Exercise directions> According to the guide to election-day news anchors, in which city did Wolf Blitzer start with Reuters in 1972?

Text shown>
"""

The U.S. presidential election is the biggest day for cable news channels, and the coverage of this year’s battle between Democrat candidate Barack Obama and his Republican counterpart John McCain will be exhaustive. Here’s your guide to the talking heads you’ll be spending the day with on CNN and FOX News Channel (with a few others thrown in for good measure.)

CNN:

Wolf Blitzer

Heading up the self-proclaimed “Best Political Team on Television”, the chronically serious Blitzer is host of CNN’s three-hour political news program The Situation Room. The man with the coolest name in news, actually, pretty much anywhere, started with Reuters in Tel Aviv in 1972, and, after 15 years as The Jerusalem Post’s Washington D.C.’s correspondent, joined CNN in 1990 as the station’s military affairs correspondent. Now do you understand why he’s so serious.

Anderson Cooper

Cooper hosts Anderson Cooper 360º, a prime-time politics news/talk show during which cameras swoop around him like something out of a Ridley Scott film. The silver fox moderated the CNN/YouTube Democratic and Republican Primary Debates and his book, Dispatches from the Edge, topped the New York Times bestseller list.

Campbell Brown

Brown hosts Campbell Brown: No Bias, No Bull, which seems an unfortunate name for a daily program about politics. Presumably she nicked the idea from rival talking head Bill O’Reilly’s No Spin Zone, which airs in the same timeslot on FOX News. Brown started off as a reporter in Topeka, Kansas, before moving to Richmond, Virginia, Baltimore and finally Washington D.C.

"""

Data below>
"""

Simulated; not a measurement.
{"formula": "C22H24Cd2N6O14", "space_group": "P-1", "property": "relaxed structure and formation energy", "method": {"name": "r²SCAN+rVV10", "program": "dft", "known_error": "On molecular and organic crystals with hydrogen in our tests, none with a Hubbard U, it put 14 formation energies 0.1 eV per atom below their measured enthalpies, and made volumes 5% too small, on average. Its competing phases and elements may have used any of our builds. Put on one zero, their energies agreed within 0.13 meV per atom in nine of ten, but about one magnetic run in fifty ended in another state."}, "notes": ["The hull is built from a list of measured and predicted phases of these elements, in the same method. Most of those were relaxed by a learned potential and then loosely by DFT, which in a few left the potential's cell as it was.", "The formation energy leaves out zero-point energy, which matters with so much hydrogen.", "An organic compound can lie far above the hull and still keep, since its bonds change only over high barriers.", "The groups are judged by their atoms' distances, and leave out bonds to metals.", "A label such as N1 counts that element's sites, in the structure's order.", "The formation energy is relative to N₂ molecules, H₂ molecules, hcp Cd, graphite and O₂ molecules.", "Our list of phases has no other structure of this formula, so none was compared.", "The gap in r²SCAN+rVV10 is typically 20 to 30% too narrow, by our tests."], "structure": {"cell": {"a": 7.378, "b": 9.313, "c": 10.258, "alpha": 86.93, "beta": 71.66, "gamma": 72.75}, "sites": [["N", "2i", 0.1189, 0.3509, 0.362], ["N", "2i", 0.2346, 0.2152, 0.3859], ["N", "2i", 0.3457, 0.2716, 0.166], ["H", "2i", 0.0654, 0.038, 0.5813], ["H", "2i", 0.0608, 0.7815, 0.9431], ["H", "2i", 0.0642, 0.2328, 0.7223], ["H", "2i", 0.0963, 0.6265, 0.448], ["H", "2i", 0.1206, 0.4858, 0.1868], ["H", "2i", 0.1579, 0.4917, 0.5697], ["H", "2i", 0.2431, 0.2183, 0.5899], ["H", "2i", 0.3007, 0.1109, 0.9372], ["H", "2i", 0.3034, 0.2068, 0.8015], ["H", "2i", 0.4205, 0.7386, 0.3643], ["H", "2i", 0.4801, 0.5986, 0.5518], ["H", "2i", 0.482, 0.0628, 0.2457], ["Cd", "2i", 0.4537, 0.707, 0.0514], ["C", "2i", 0.0401, 0.5543, 0.5279], ["C", "2i", 0.0473, 0.924, 0.7713], ["C", "2i", 0.1257, 0.9374, 0.6303], ["C", "2i", 0.1216, 0.7928, 0.8337], ["C", "2i", 0.1199, 0.9488, 0.1468], ["C", "2i", 0.1869, 0.3836, 0.2309], ["C", "2i", 0.2775, 0.8185, 0.5496], ["C", "2i", 0.2791, 0.6767, 0.7538], ["C", "2i", 0.3561, 0.6891, 0.6123], ["C", "2i", 0.3686, 0.1705, 0.2646], ["C", "2i", 0.3746, 0.5417, 0.8194], ["O", "2i", 0.1398, 0.8172, 0.1938], ["O", "2i", 0.1858, 0.2648, 0.682], ["O", "2i", 0.2406, 0.9705, 0.0358], ["O", "2i", 0.3267, 0.5431, 0.9505], ["O", "2i", 0.3426, 0.8355, 0.4131], ["O", "2i", 0.3696, 0.1735, 0.8722], ["O", "2i", 0.4952, 0.5684, 0.2541]], "relaxed_in": "r²SCAN+rVV10", "before_relaxation": {"source": "a measured one from the Crystallography Open Database", "space_group": "P-1", "cell": {"a": 7.619, "b": 9.581, "c": 10.527, "alpha": 85.45, "beta": 69.83, "gamma": 70.51}, "sites": [["N", "2i", 0.1226, 0.3554, 0.3611], ["N", "2i", 0.2407, 0.2204, 0.3841], ["N", "2i", 0.3505, 0.2772, 0.1661], ["H", "2i", 0.0649, 0.016, 0.5939], ["H", "2i", 0.0676, 0.7856, 0.9298], ["H", "2i", 0.081, 0.231, 0.731], ["H", "2i", 0.0926, 0.6104, 0.457], ["H", "2i", 0.133, 0.4719, 0.1936], ["H", "2i", 0.1441, 0.4898, 0.5606], ["H", "2i", 0.272, 0.19, 0.63], ["H", "2i", 0.303, 0.134, 0.942], ["H", "2i", 0.315, 0.21, 0.82], ["H", "2i", 0.4058, 0.7477, 0.3814], ["H", "2i", 0.453, 0.6063, 0.5657], ["H", "2i", 0.4752, 0.0876, 0.2472], ["Cd", "2i", 0.4567, 0.7049, 0.0503], ["C", "2i", 0.039, 0.5499, 0.528], ["C", "2i", 0.0413, 0.9214, 0.7746], ["C", "2i", 0.1171, 0.9302, 0.6349], ["C", "2i", 0.1199, 0.7932, 0.8366], ["C", "2i", 0.1277, 0.9512, 0.1437], ["C", "2i", 0.1903, 0.3859, 0.2322], ["C", "2i", 0.27, 0.8121, 0.5559], ["C", "2i", 0.2778, 0.6766, 0.7577], ["C", "2i", 0.3502, 0.6855, 0.618], ["C", "2i", 0.3734, 0.1781, 0.2642], ["C", "2i", 0.3749, 0.5438, 0.8235], ["O", "2i", 0.1465, 0.822, 0.1901], ["O", "2i", 0.1852, 0.2561, 0.6905], ["O", "2i", 0.2475, 0.971, 0.0348], ["O", "2i", 0.3318, 0.5475, 0.951], ["O", "2i", 0.3325, 0.828, 0.4195], ["O", "2i", 0.3569, 0.1902, 0.8877], ["O", "2i", 0.4987, 0.5676, 0.2488]]}}, "values": {"formation_energy_eV_per_atom": -0.512, "energy_above_hull_meV_per_atom": 176, "cohesive_energy_eV_per_atom": 4.88, "band_gap_eV": 3.26, "gap_is_direct": false, "least_direct_gap_eV": 3.29, "density_g_per_cm3": 2.14, "volume_Å3_per_atom": 9.39, "magnetic_order": "none", "covalent_groups_of_non_metals_per_formula_unit": {"C6H8N6": 1, "C8H4O5": 2, "H2O": 4}, "dimensions_of_bonding": 2, "is_polar": false, "nearest_neighbours_Å": {"H–O": 0.97, "H–C": 1.08, "C–O": 1.25, "N–C": 1.32, "C–C": 1.39, "Cd–O": 2.27}, "neighbours": {"N1": "2 C at 1.33 and 1.45 Å and 1 N at 1.36 Å", "N2": "1 C at 1.32 Å and 1 N at 1.36 Å (C–N–N 103°)", "N3": "2 C at 1.33 and 1.36 Å (104° apart) and 1 Cd at 2.29 Å", "H1, H2, H4, H5, H6, H11 and H12": "1 C at 1.08 to 1.09 Å", "H3, H8 and H9": "1 O at 0.98 to 0.99 Å, facing 1 O at 1.67 to 1.69 Å (O–H···O 165 to 179°)", "H7": "1 O at 0.97 Å, facing 1 N at 2.12 Å (O–H···N 149°)", "H10": "1 O at 0.98 Å, facing 1 O at 1.84 Å (O–H···O 161°)", "Cd": "6 O at 2.27 to 2.52 Å and 1 N at 2.29 Å", "C1": "2 H at 1.09 Å (110° apart), 1 N at 1.45 Å and 1 C at 1.53 Å (N–C–C 109°)", "C2 and C8": "3 C at 1.39 to 1.49 Å", "C3, C4 and C9": "1 H at 1.08 Å and 2 C at 1.39 to 1.40 Å (C–C–C 119 to 120°)", "C5 and C11": "2 O at 1.25 to 1.28 Å (121° apart) and 1 C at 1.49 Å", "C6 and C10": "1 H at 1.08 Å and 2 N at 1.32 to 1.36 Å (N–C–N 109 to 113°)", "C7": "1 O at 1.35 Å and 2 C at 1.39 Å", "O1, O3 and O7": "1 C at 1.25 to 1.28 Å and 1 Cd at 2.27 to 2.52 Å (C–O–Cd 86 to 97°)", "O2": "2 H at 0.97 and 0.99 Å (104° apart)", "O4": "1 C at 1.28 Å and 2 Cd at 2.41 and 2.43 Å", "O5": "1 H at 0.98 Å and 1 C at 1.35 Å", "O6": "2 H at 0.98 and 0.99 Å (110° apart) and 1 Cd at 2.27 Å"}, "shortest_distances_of_other_pairs_Å": {"Cd–C": 2.74, "Cd–Cd": 3.86}, "lowest_mixture_of_other_formulas": [{"formula": "(NH4)2CO3·H2O", "space_group": "Pnma", "share_of_atoms": 0.312, "formation_energy_eV_per_atom": -0.855, "structure_is_from": "OQMD"}, {"formula": "NH4CH2O2N", "space_group": "Ibam", "share_of_atoms": 0.283, "formation_energy_eV_per_atom": -0.731, "structure_is_from": "the Materials Project"}, {"formula": "C", "share_of_atoms": 0.257}, {"formula": "CdCO3", "space_group": "R-3c", "share_of_atoms": 0.11, "formation_energy_eV_per_atom": -1.547, "structure_is_from": "the Materials Project"}, {"formula": "Cd(OH)2", "space_group": "Cm", "share_of_atoms": 0.037, "formation_energy_eV_per_atom": -1.19, "structure_is_from": "the Materials Project"}], "energy_above_that_mixture_meV_per_atom": 176}, "measured": ["Measured at an unlisted temperature: a = 7.619 Å, b = 9.581 Å, c = 10.527 Å, α = 85.45°, β = 69.83° and γ = 70.51° (Ding et al., CrystEngComm, 2014; COD 7214058). The relaxed volume is 6.0% smaller. In the measured cell, the relaxed fractional coordinates put every atom but H within 0.22 Å of its measured place, and every H within 0.56 Å. A measured place of H is often rough, above all where it was found with X-rays, which hardly see H and put it too near the atom that it is bonded to."], "notes_on_the_results": {"notes": ["DFT reaches this structure both by itself and after a learned potential has taken the relaxation's first steps. No distortion of lower symmetry was looked for, except any that an order of spins or orbitals brings, so the crystal may be unstable against one.", "Its volume ends 6% smaller than in the measured structure from which it began. The calculation leaves out thermal and zero-point expansion.", "Through its 1 N and 6 O, Cd shares an edge with 1 Cd. That count leaves out C.", "The strongest bonds, judged by their lengths, form layers and separate H₂O groups, and the shortest contact between those is H–O at 1.67 Å. Between atoms other than H it is O–O at 2.65 Å.", "No moments survive from a start with parallel spins.", "The band gap is indirect, from Γ to a point near k = (0.52, 0.32, 0.66). The least direct gap lies at the zone-boundary point k = (0, 0.5, −0.5). Here k is in the reciprocal axes of the conventional cell."]}, "run_times": {"relaxation_and_ground_state": ["The learned potential PET-MAD, first guess at the structure, which DFT may not use (68 atoms): 49 s on 4 vCPUs (AMD EPYC).", "r²SCAN+rVV10 single point, 2 runs (68 atoms, 18 k-points, spin-polarised): 19 to 22 s each on 16 vCPUs (AMD EPYC).", "r²SCAN+rVV10 relaxation, 4 runs (68 atoms): from 28 s (12 k-points, 8 steps) to 44 s (18 k-points, 14 steps) on 16 vCPUs (AMD EPYC), summing to 2.2 min.", "r²SCAN+rVV10 single point with band energies, 3 runs (68 atoms, 18 k-points): from 16 s (bands at 15 k-points) to 32 s (bands at 77 k-points) on 16 vCPUs (AMD EPYC), summing to 75 s.", "Together these used 70 vCPU-minutes."]}}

"""

Response> Tel Aviv